4 – Heaven. This is the other “either/or”. If you died with supernatural grace and had not separated yourself from God through serious sin, you are destined to spend eternity with God and will *know* Him and see Him as He is (1Jn 3:2, 1Cor 13:12, Rev 22:4). This is the destiny of every man. Heaven is God’s Will for every single human person He has created, regardless of whether they end up choosing His Will or not. Granted, not all of us will be as clean as others, and will need a bath before we go into the house, so to speak, but we’ll be there as soon as we have been cleaned up…purged…since nothing unclean can enter Heaven (Rev 21:27, cff. 1Cor 3:13-15, Heb 12:22-23). In Heaven we will be with God and join that great cloud of witnesses (Hb 12:1, cf. Rev 6:9-11) and experience that eternal glory which eye has not seen, nor ear heard (1Cor 2:9). And it won’t be for just a passing moment or for a few years, or decades, or centuries…it is eternal (Rev 22:5, cf. Mt 25:21,23).

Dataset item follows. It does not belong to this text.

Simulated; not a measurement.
{"formula": "Cu6CoF12", "space_group": "P-1", "property": "orbital make-up of the electronic states", "method": {"name": "r²SCAN+U (U = 3 eV on Cu and 2.3 eV on Co), with Löwdin's projections of the states", "program": "our DFT code", "known_error": "In our tests on eleven compounds of Cr to Ni, VASP's U, which acts on other orbitals than our DFT code's, gave the d states 1 to 9 points more of the valence edge, in one made the lowest empty state another band's, and moved the d states' centre up by up to 0.4 eV and the anion's p down by up to 0.6 in the five where those were compared, while another choice of orbitals often changes a share by 10 to 60% of itself."}, "notes": ["Our DFT code projects the states on free atoms' orbitals, made orthogonal by Löwdin's method, and our own script averages over energy, so counts and shares are approximate.", "A shell's centre is the mean energy of the middle 80% of its filled states, over all its element's atoms, and its marks are the means around their 10% and 90% points. Its count includes its share of the bonds, so a formally empty shell has one too.", "What a shell has below the lowest energy that is counted, as in the 2s bands of N, O and F, is left out, so its count can be short.", "Energies are from the Fermi level, and states are counted down to −12 eV. A shell may have gaps between its marks, so its centre is a mean and needn't be a level. Weight in a distant band can pull a mark far out, and the centre too.", "The U lowers the filled states of the shell that it acts on and raises the empty ones, so these figures depend on its size.", "Densities of states are of both spins, and are converged to about 5%, except beside narrow peaks and in dips. Those at the Fermi level are averaged over about 0.1 eV, so beside a steep edge they take in its tail.", "The rest of the states lies in shells that aren't named, such as most elements' outer s, or in no orbital, as between the atoms. Most metals' empty p shells aren't projected on, so their neighbours' counts and shares take in part of that weight.", "The remaining notes are on the crystal's structure and ground state.", "r²SCAN+U can choose the wrong magnetic order, or give one to a crystal that really has none."], "caution": "The crystal's structure or ground state is in some doubt; see the notes after the results.", "structure": {"cell": {"a": 6.073, "b": 6.076, "c": 6.303, "alpha": 99.45, "beta": 101.17, "gamma": 98.39}, "sites": [["Cu", "2i", 0.1526, 0.5803, 0.3263], ["Cu", "2i", 0.268, 0.084, 0.6052], ["Cu", "2i", 0.3874, 0.6767, 0.8882], ["Co", "1a", 0, 0, 0], ["F", "2i", 0.0495, 0.6813, 0.8852], ["F", "2i", 0.1312, 0.3507, 0.5862], ["F", "2i", 0.1765, 0.9716, 0.2935], ["F", "2i", 0.3042, 0.111, 0.9214], ["F", "2i", 0.3627, 0.7846, 0.604], ["F", "2i", 0.4031, 0.5696, 0.1767]], "relaxed_in": "r²SCAN+U (U = 3 eV on Cu and 2.3 eV on Co)", "starting_structure": "a calculated one from the Alexandria database"}, "values": {"filled_shells": {"Cu 3d": {"electrons_per_atom": 9.4, "centre_eV": -3.74, "lower_mark_eV": -6.6, "upper_mark_eV": -2.3}, "Co 3d": {"electrons_per_atom": 7.1, "centre_eV": -3.74, "lower_mark_eV": -7.2, "upper_mark_eV": -1.7}, "F 2p": {"electrons_per_atom": 5.7, "centre_eV": -5.89, "lower_mark_eV": -7.7, "upper_mark_eV": -3.3}}, "states_at_the_fermi_level_per_eV_per_atom": 0.36, "mean_states_per_eV_per_atom_in_ranges_from_the_fermi_level": {"−1.5 to 0 eV": 0.069, "−0.3 to 0 eV": 0.34, "0 to 0.3 eV": 0.36, "0 to 1.5 eV": 0.14}, "shares_at_the_fermi_level_percent": {"Cu 3d": 83, "F 2p": 14, "the rest": 3}, "states_at_the_fermi_level_per_eV_per_atom_of_its_element": {"Cu 3d": 0.96, "Co 3d": 0.015, "F 2p": 0.078}}, "ground_state": {"method": "r²SCAN+U", "program": "our DFT code", "energy_above_hull_meV_per_atom": 82, "magnetic_order": "ferrimagnetic", "kind_of_order_is_decided_in_this_method": false}, "notes_on_the_results": {"notes": ["Within 1.5 eV of the Fermi level the density of states, per eV and atom and averaged over about 0.1 eV, is highest (0.47) at +0.40 eV. It stays above half of that from −0.28 to +0.53 eV. Unaveraged, it is under 0.002, as in a gap or a very light band, from about −1.62 to −0.32 eV.", "The remaining notes are on the crystal's structure and ground state.", "The lowest calculated mixture of competing phases rests on the fitted energy of Cu, with which that metal's compounds are usually off by 0.1 eV for each of its atoms, and seldom by over 0.3. Alloys and other metal-rich compounds of Cu are left out in r²SCAN+U, and one of them might lower the mixture.", "The magnetic order is undecided, since the lowest states are too close to rank with confidence.", "The electrons with a U may settle in several states, and this is the lowest that a search found in this cell.", "The ground state's Fermi level lies about 0.3 eV above a gap of about 1.4 eV, with 2 electrons between them for every 19 atoms.", "The crystal comes out as a metal with its U, which suits insulators: a U favours moments, and an order of charges or orbitals that would open a gap can be missed."]}, "run_times": {"this_property": ["Our DFT code, r²SCAN+U single point with density of states (19 atoms, 6×6×6 k-mesh, 11×11×11 k-mesh for the density of states, spin-polarised): 4.7 min on 16 vCPUs (AMD EPYC)."]}}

So, back to our questions: What are the positives about death? If we have decided to follow Christ and renounce our own desires for the sake of His, and receive that grace He offers freely to us, we can view death as a “birth” or sorts, and a joyous occasion. Just as our physical birth brought us from our mothers’ wombs and into this world, our physical death will separate our bodies from our spirits and allow our spirits to move on to that next step in the journey of life…eternity with God. We can view death as a passageway to Heaven.

We can even view the pain and suffering we experience during our death as part of that purging process to clean us up, so to speak. For those of us who wind up depending completely on others to care for us as we near death, we can learn to let go of our own will, our own ways of doing things, our own preferences. We can let go of our pride as we submit to the need to have someone else bathe us or wipe us. We can let go of our desires for our favorite foods as the reality sinks in that we no longer will be free to eat whatever we want; we might not be physically capable of eating in the first place. We can let go of the notion we had of “having all the answers” as we slowly realize that we have no idea what’s going to happen next and we can learn to depend on others to serve us instead of always trying to be self-sufficient. We can grow to realize that we have no control over anything that matters in this world, and that only God is really in charge. We can learn to let go of ourselves and to learn to ask more about what God wants for our lives, instead of what *we* want. We can learn to put God at the center. Not only can our death be a positive event, but preparing for it and learning from it can be positive as well because, in viewing death in this way, we can grow toward God through the reality of death.

Heck, we can even look at the reality of death as a warning to us, given the only two options we have after our judgment. While it’s not the ideal way to view the worship of God, if you have the only two ends (Hell or Heaven) in mind while you make your decisions in life, I bet most people will make decisions that don’t jeopardize their eternal salvation.

We are all going to die. But that isn’t necessarily a bad thing. It’s just a reality. It is a reality that can be for us the next step to eternal glory with our Father in Heaven. And that is a WONDERFUL thing.